Write out again only the lines that run from the start of the entries to the line containing "According to HSE06, Al2GaN3", both included.

Records shown section start

According to HSE06, Sc4Cu4O4SSe3 (P4mm) has a calculated minimum direct band gap of 2.452 eV.

At the M06-SX level, BeCN2 (I-4m2) shows a calculated minimum direct band gap of 5.871 eV.

At the LDA level, C2N2 (Pbca) (at a pressure of 1 GPa) shows a calculated minimum direct band gap of 4.511 eV.

According to HSE06, Al2GaN3 (Immm) (at a pressure of 4 GPa) has a calculated minimum direct band gap of 4.410 eV. Experimentally, Al2GaN3 (alloy, P63mc) has a band gap of 4.87 eV (film, optical transmittance and reflectance).

According to HSE06, BeHPSr (P3m1) has a calculated minimum direct band gap of 3.084 eV and a directionally averaged hole effective mass (harmonic mean) of 0.750 m_0.

At the evGW@r2SCAN level, SnCdHgZnS4 (Pm) shows a calculated minimum direct band gap of 2.966 eV.

According to HSE06, coesite (O2Si) (C2/c) (+2.4% (100) biaxial strain) has a calculated minimum direct band gap of 7.521 eV. Measurements on unstrained O2Si (P42/mnm) find an optical gap of 8.75 eV (single crystal, 290 K, optical absorption threshold).

At the HSE06 level, CrMo2S2Se4 (P3m1) ((0001) biaxial strain, ε_∥ = -3%, ε_⊥ = 0) (remark: not the ground state; doubtful) shows a calculated minimum direct band gap of 0.206 eV.

At the DD-RSH-CAM level, Cl2FOP (P21/c) (at a pressure of 6 GPa) shows a calculated minimum direct band gap of 9.645 eV.

According to HSE06, AlLiO4Si (I-4) has a calculated minimum direct band gap of 7.527 eV.

According to vdW-DF3-opt2, GeO4Sr2 (P21/m) has a calculated minimum direct band gap of 3.588 eV.

At the r2SCAN level, PbSSeSn2Te (I4mm) shows a calculated minimum direct band gap of 0.375 eV.

According to HSEsol, CaO has a calculated minimum direct band gap of 5.629 eV. Experiment gives CaO (Fm-3m) a smallest direct gap of 6.88 eV (NaCl type, single crystal, 2 K, direct gap at X point).

According to optB88-vdW, cuprite Cu2O (uniaxial strain ∥ [111]: +2.25%) has a calculated minimum direct band gap of 0.479 eV. Experiment gives unstrained Cu2O (Pn-3m) a band gap of 2.1 eV (298 K).

At the HSEsol level, Br2PtS (P21/m) shows a calculated minimum direct band gap of 2.162 eV.

According to GW (G0W0@r2SCAN), ordered Sn0.5Ge0.25Si0.25O2 (Imm2) has a calculated minimum direct band gap of 4.019 eV.

According to DD-r2SCANH, InKSe2 (P-3m1) (fixed KScSe2 cell) has a calculated minimum direct band gap of 2.848 eV. In experiments on InKSe2 (C2/c), the band gap is 2.71 eV (film, UV/visible spectroscopy).

According to DD-r2SCANH, AgMgRbTe2 (I-4m2) (uniaxial strain ∥ [001]: -0.5%) has a calculated minimum direct band gap of 3.002 eV.

At the BEEF-vdW level, GaInTe4Zn (I-4) shows a calculated minimum direct band gap of 0.566 eV.

According to PBEsol, La2O4SeTeY2 (Amm2) (-2% (001) biaxial strain) has a calculated minimum direct band gap of 2.266 eV.

According to DD-PBE0, Ag2BiCl6Tl (R3) (+1% (0001) biaxial strain) has a calculated minimum direct band gap of 4.817 eV.

According to r2SCAN+SOC, S6Se2Zr (C2/m) has a calculated minimum direct band gap of 0.950 eV.

At the HSE06 level, AsHSr (P21/m) (-0.8% (010) biaxial strain) shows a calculated minimum direct band gap of 1.353 eV, an E_strain of 0.616 meV per atom and a mean in-plane stress σ_∥ (positive = tensile) of -0.557 GPa.

According to CAM-B3LYP+SOC, Sr2Ca2Mg2P2BiSb (Cm) has a calculated minimum direct band gap of 3.715 eV.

With r²SCAN, we obtain for AlCo2Y2 (No. 15) a second-order elastic constant C44 of 29.1 GPa, a second-order elastic constant C55 of 37.3 GPa, a second-order elastic constant C66 of 38.6 GPa, a second-order elastic constant C15 of -12.7 GPa, a second-order elastic constant C25 of -2.9 GPa and a second-order elastic constant C35 of -1.6 GPa. With r²SCAN, we obtain for BLaPdPt3 (No. 191) a second-order elastic constant C11 of 290 GPa, a second-order elastic constant C12 of 126 GPa, a second-order elastic constant C13 of 114 GPa, a second-order elastic constant C33 of 292 GPa and a second-order elastic constant C44 of 48.9 GPa. With r²SCAN, we obtain for AgLa2OP2 (No. 12) a second-order elastic constant C46 of -12.1 GPa. With r²SCAN, we obtain for GePd3Sc4 (No. 166) a second-order elastic constant C11 of 164 GPa, a second-order elastic constant C12 of 94.1 GPa, a second-order elastic constant C13 of 85.1 GPa, a second-order elastic constant C33 of 156 GPa, a second-order elastic constant C44 of 30.7 GPa and a second-order elastic constant C14 of -11.1 GPa. Calculations on S6Ta2V (No. 12) with r2SCAN+rVV10 yield a second-order elastic constant C46 of 26.6 GPa. Calculations on ZrTiIr2Sb2 (Pm) with r²SCAN yield a second-order elastic constant C44 of 76.1 GPa, a second-order elastic constant C55 of 76.9 GPa, a second-order elastic constant C66 of 68.5 GPa, a second-order elastic constant C15 of 0.1 GPa, a second-order elastic constant C25 of -0.1 GPa and a second-order elastic constant C35 of -0.2 GPa. With r²SCAN, we obtain for AuC2GaV4 (No. 187) a second-order elastic constant C11 of 360 GPa, a second-order elastic constant C12 of 104 GPa, a second-order elastic constant C13 of 129 GPa, a second-order elastic constant C33 of 341 GPa and a second-order elastic constant C44 of 104 GPa. With r²SCAN, we obtain for La2Ni3Cu (Fmmm) a second-order elastic constant C11 of 102 GPa, a second-order elastic constant C12 of 62.7 GPa, a second-order elastic constant C13 of 62.5 GPa, a second-order elastic constant C22 of 130 GPa, a second-order elastic constant C23 of 92.1 GPa and a second-order elastic constant C33 of 131 GPa. Calculations on Ba3SSe2 (No. 71) with r2SCAN+rVV10 yield a second-order elastic constant C11 of 73.5 GPa, a second-order elastic constant C12 of 14.5 GPa, a second-order elastic constant C13 of 39.6 GPa, a second-order elastic constant C22 of 98.0 GPa, a second-order elastic constant C23 of 14.4 GPa and a second-order elastic constant C33 of 73.5 GPa. With r²SCAN, we obtain for CuP2Si (No. 122) a second-order elastic constant C11 of 108 GPa, a second-order elastic constant C12 of 108 GPa, a second-order elastic constant C13 of 86.4 GPa, a second-order elastic constant C33 of 140 GPa, a second-order elastic constant C44 of 28.4 GPa and a second-order elastic constant C66 of 57.3 GPa. With r2SCAN+rVV10, we obtain for C4H8N4 (No. 14) a second-order elastic constant C46 of 0.3 GPa. With r2SCAN+U, we obtain for AgNi(O2)2 (P-1) a second-order elastic constant C11 of 241 GPa, a second-order elastic constant C12 of 109 GPa, a second-order elastic constant C13 of 82.3 GPa, a second-order elastic constant C22 of 233 GPa, a second-order elastic constant C23 of 86.2 GPa and a second-order elastic constant C33 of 167 GPa. With r²SCAN, we obtain for TlCeP2S6 (P21/c) a second-order elastic constant C44 of 20.7 GPa, a second-order elastic constant C55 of 10.2 GPa, a second-order elastic constant C66 of 8.4 GPa, a second-order elastic constant C15 of -1.4 GPa, a second-order elastic constant C25 of -3.5 GPa and a second-order elastic constant C35 of -4.2 GPa. Calculations on Au2Bi5Sr5 (No. 12) with r2SCAN+rVV10 yield a second-order elastic constant C46 of -3.1 GPa. Calculations on Lu2O5Ti (No. 15) with r²SCAN yield a second-order elastic constant C46 of 14.2 GPa. With r²SCAN, we obtain for In3IrMg3Pt2 (No. 189) a second-order elastic constant C11 of 176 GPa, a second-order elastic constant C12 of 108 GPa, a second-order elastic constant C13 of 93.2 GPa, a second-order elastic constant C33 of 67.9 GPa and a second-order elastic constant C44 of 49.2 GPa. Calculations on Ga3IrLa3Sn2 (No. 189) with r²SCAN yield a second-order elastic constant C11 of 85.9 GPa, a second-order elastic constant C12 of 45.1 GPa, a second-order elastic constant C13 of 43.0 GPa, a second-order elastic constant C33 of 137 GPa and a second-order elastic constant C44 of 57.5 GPa. With r²SCAN, we obtain for Mg5In2Sn (Immm) a second-order elastic constant C44 of 21.5 GPa, a second-order elastic constant C55 of 20.3 GPa and a second-order elastic constant C66 of 29.5 GPa. Calculations on IrO4Sn (No. 65) with r²SCAN yield a second-order elastic constant C44 of 65.5 GPa, a second-order elastic constant C55 of 84.5 GPa and a second-order elastic constant C66 of 29.9 GPa. With r²SCAN, we obtain for A-type O5SiTm2 a second-order elastic constant C46 of -19.2 GPa. Calculations on SrSeO3 (Pnma) with r²SCAN yield a second-order elastic constant C44 of 35.0 GPa, a second-order elastic constant C55 of 28.5 GPa and a second-order elastic constant C66 of 14.5 GPa. With r²SCAN, we obtain for Ga2Ir3Mg (No. 123) a second-order elastic constant C11 of 355 GPa, a second-order elastic constant C12 of 151 GPa, a second-order elastic constant C13 of 139 GPa, a second-order elastic constant C33 of 320 GPa, a second-order elastic constant C44 of 106 GPa and a second-order elastic constant C66 of 116 GPa. Calculations on Ca4FeO24Si8Zn3 (No. 1) with r2SCAN+U yield a second-order elastic constant C11 of 231 GPa, a second-order elastic constant C12 of 76.2 GPa, a second-order elastic constant C13 of 72.5 GPa, a second-order elastic constant C22 of 190 GPa, a second-order elastic constant C23 of 104 GPa and a second-order elastic constant C33 of 181 GPa. With r²SCAN, we obtain for AlCu3Ge4Sr2 (No. 115) a second-order elastic constant C11 of 129 GPa, a second-order elastic constant C12 of 38.2 GPa, a second-order elastic constant C13 of 61.6 GPa, a second-order elastic constant C33 of 124 GPa, a second-order elastic constant C44 of 52.3 GPa and a second-order elastic constant C66 of 43.2 GPa. With r²SCAN, we obtain for CRu2Si2Y2 (No. 12) a second-order elastic constant C46 of -4.9 GPa. Calculations on Lu3NbO7 (No. 2) with r²SCAN yield a second-order elastic constant C44 of 82.3 GPa, a second-order elastic constant C55 of 90.1 GPa, a second-order elastic constant C66 of 96.5 GPa, a second-order elastic constant C14 of 5.7 GPa, a second-order elastic constant C15 of -5.4 GPa and a second-order elastic constant C16 of 1.3 GPa. With r2SCAN+rVV10, we obtain for S4SbTa (No. 10) a second-order elastic constant C11 of 150 GPa, a second-order elastic constant C12 of 23.5 GPa, a second-order elastic constant C13 of 9.7 GPa, a second-order elastic constant C22 of 119 GPa, a second-order elastic constant C23 of 7.7 GPa and a second-order elastic constant C33 of 32.4 GPa. With r²SCAN, we obtain for La2Cr2Si2N (C2/m) a second-order elastic constant C46 of 5.3 GPa. Calculations on AsBrCsF3 (No. 2) with r²SCAN yield a second-order elastic constant C24 of -0.2 GPa, a second-order elastic constant C25 of 0.1 GPa, a second-order elastic constant C26 of -0.9 GPa, a second-order elastic constant C34 of -4.2 GPa, a second-order elastic constant C35 of 0.3 GPa and a second-order elastic constant C36 of -2.8 GPa. With r²SCAN, we obtain for AgGa2InLa (No. 119) a second-order elastic constant C11 of 131 GPa, a second-order elastic constant C12 of 41.8 GPa, a second-order elastic constant C13 of 52.7 GPa, a second-order elastic constant C33 of 136 GPa, a second-order elastic constant C44 of 57.5 GPa and a second-order elastic constant C66 of 42.2 GPa. Calculations on O6SrTa2 (No. 162) with r²SCAN yield a second-order elastic constant C11 of 253 GPa, a second-order elastic constant C12 of 132 GPa, a second-order elastic constant C13 of 54.9 GPa, a second-order elastic constant C33 of 100 GPa, a second-order elastic constant C44 of 38.6 GPa and a second-order elastic constant C15 of 17.0 GPa. Calculations on CrIr2Zn2 (I4/mmm) with r²SCAN yield a second-order elastic constant C11 of 274 GPa, a second-order elastic constant C12 of 150 GPa, a second-order elastic constant C13 of 173 GPa, a second-order elastic constant C33 of 214 GPa, a second-order elastic constant C44 of 148 GPa and a second-order elastic constant C66 of 147 GPa.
Computed values

We ran r²SCAN on trigonal Li3LaSb2 [#164] and found that its splitting of the top two valence bands is 0.07 eV.

We ran r²SCAN on triclinic LiBSe3 [#2] and found that its splitting of the top two valence bands is 0.35 eV.

When rhombohedral SrPtF6 [#166] is calculated with r²SCAN, the splitting of the top two valence bands is 0.00 eV.

We ran r²SCAN+rVV10 on CaAl2Se4 [I422] and found that its splitting of the top two valence bands is 0.10 eV.

We ran r²SCAN on monoclinic Dy2GeO5 [#15] and found that its splitting of the top two valence bands is 0.08 eV.

We ran r²SCAN on trigonal TlAgSnF6 [#149] and found that its splitting of the top two valence bands is 0.00 eV.

When tetragonal Al2SiSe [#122] is calculated with r²SCAN, the splitting of the top two valence bands is 0.00 eV.

When cubic HgS [#217] is calculated with r²SCAN+rVV10, the splitting of the top two valence bands is 0.00 eV.

We ran r²SCAN on rhombohedral Fr2LiGa3F12 [#166] and found that its splitting of the top two valence bands is 0.00 eV.

When tetragonal LaYF6 [#84] is calculated with r²SCAN, the splitting of the top two valence bands is 0.00 eV.

When ZnC2H6 [P21/c] is calculated with r²SCAN+rVV10, the splitting of the top two valence bands is 0.00 eV.

When monoclinic Pb3Po2I2 [#12] is calculated with r²SCAN+rVV10, the splitting of the top two valence bands is 0.56 eV.

When rhombohedral Cs3CePm3S8 [#166] is calculated with r²SCAN+rVV10, the splitting of the top two valence bands is 0.00 eV.

When Pr2Sn2O7 pyrochlore is calculated with r²SCAN, the splitting of the top two valence bands is 0.00 eV.

When triclinic C13H9BrO [#2] is calculated with r²SCAN+rVV10, the splitting of the top two valence bands is 0.00 eV.

When CuAu-type InGaAs2 is calculated with r²SCAN+rVV10, the splitting of the top two valence bands is 0.00 eV.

formula	symmetry	case	method	remark	bulk elastic modulus [GPa]
CuCd₆	R-3	-	HSE06	-	49
GaCdPSe	R3m	-	PET-OMat-S (machine-learned potential)	-	56
PuGe	Pnma	-	MACE-MPA-0 (machine-learned potential)	doubtful: it relaxed to a cell whose proportions differ from the given one's by over 8%	73
VS2H	R3m	-	LDA	-	61
Rh₂MgS₄	Fd-3m	keeping the MnRh₂S₄ lattice	r2SCAN	-	123
Li₂CdSiTe₄	I-42m	-	PBEsol	-	30
V6WSi	Pm-3	-	r2SCAN	-	209
AuNiNb₆	Pm-3	-	HSE06	-	195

Calculated properties

Task: estimate the HSE06 result for Ag2Ga2GeO6 (C2/m, No. 12).
Answer: calculated bandgap 2.44 eV

Task: estimate the HSE12 result for NbC (niobium carbide) (P-6m2, No. 187).
Answer: calculated bandgap 0.00 eV
In experiments on NbC (Fm-3m), the band gap is 0 eV (a metal, no gap).

Task: estimate the HSE06 result for the (110) surface of La4PdAg3 (P4/mmm, No. 123) (thickness t = 5.3 Å).
Answer: calculated bandgap 0.00 eV

Task: estimate the HSE06 result for the (110) surface of Y2NiIn (P4/mmm, No. 123) (thickness t = 12.0 Å).
Answer: calculated bandgap 0.00 eV

Q: What does LDA give for MgRh4Se8 (F-43m, No. 216)?
A: The calculated bandgap is 0.00 eV.

Task: estimate the r2SCAN+SOC result for the (110) surface of ZrVAg (P4/nmm, No. 129) (thickness t = 8.6 Å).
Answer: calculated bandgap 0.00 eV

Records shown section end

- _The answer_
According to HSE06, Sc4Cu4O4SSe3 (P4mm) has a calculated minimum direct band gap of 2.452 eV.

At the M06-SX level, BeCN2 (I-4m2) shows a calculated minimum direct band gap of 5.871 eV.

At the LDA level, C2N2 (Pbca) (at a pressure of 1 GPa) shows a calculated minimum direct band gap of 4.511 eV.

According to HSE06, Al2GaN3 (Immm) (at a pressure of 4 GPa) has a calculated minimum direct band gap of 4.410 eV. Experimentally, Al2GaN3 (alloy, P63mc) has a band gap of 4.87 eV (film, optical transmittance and reflectance).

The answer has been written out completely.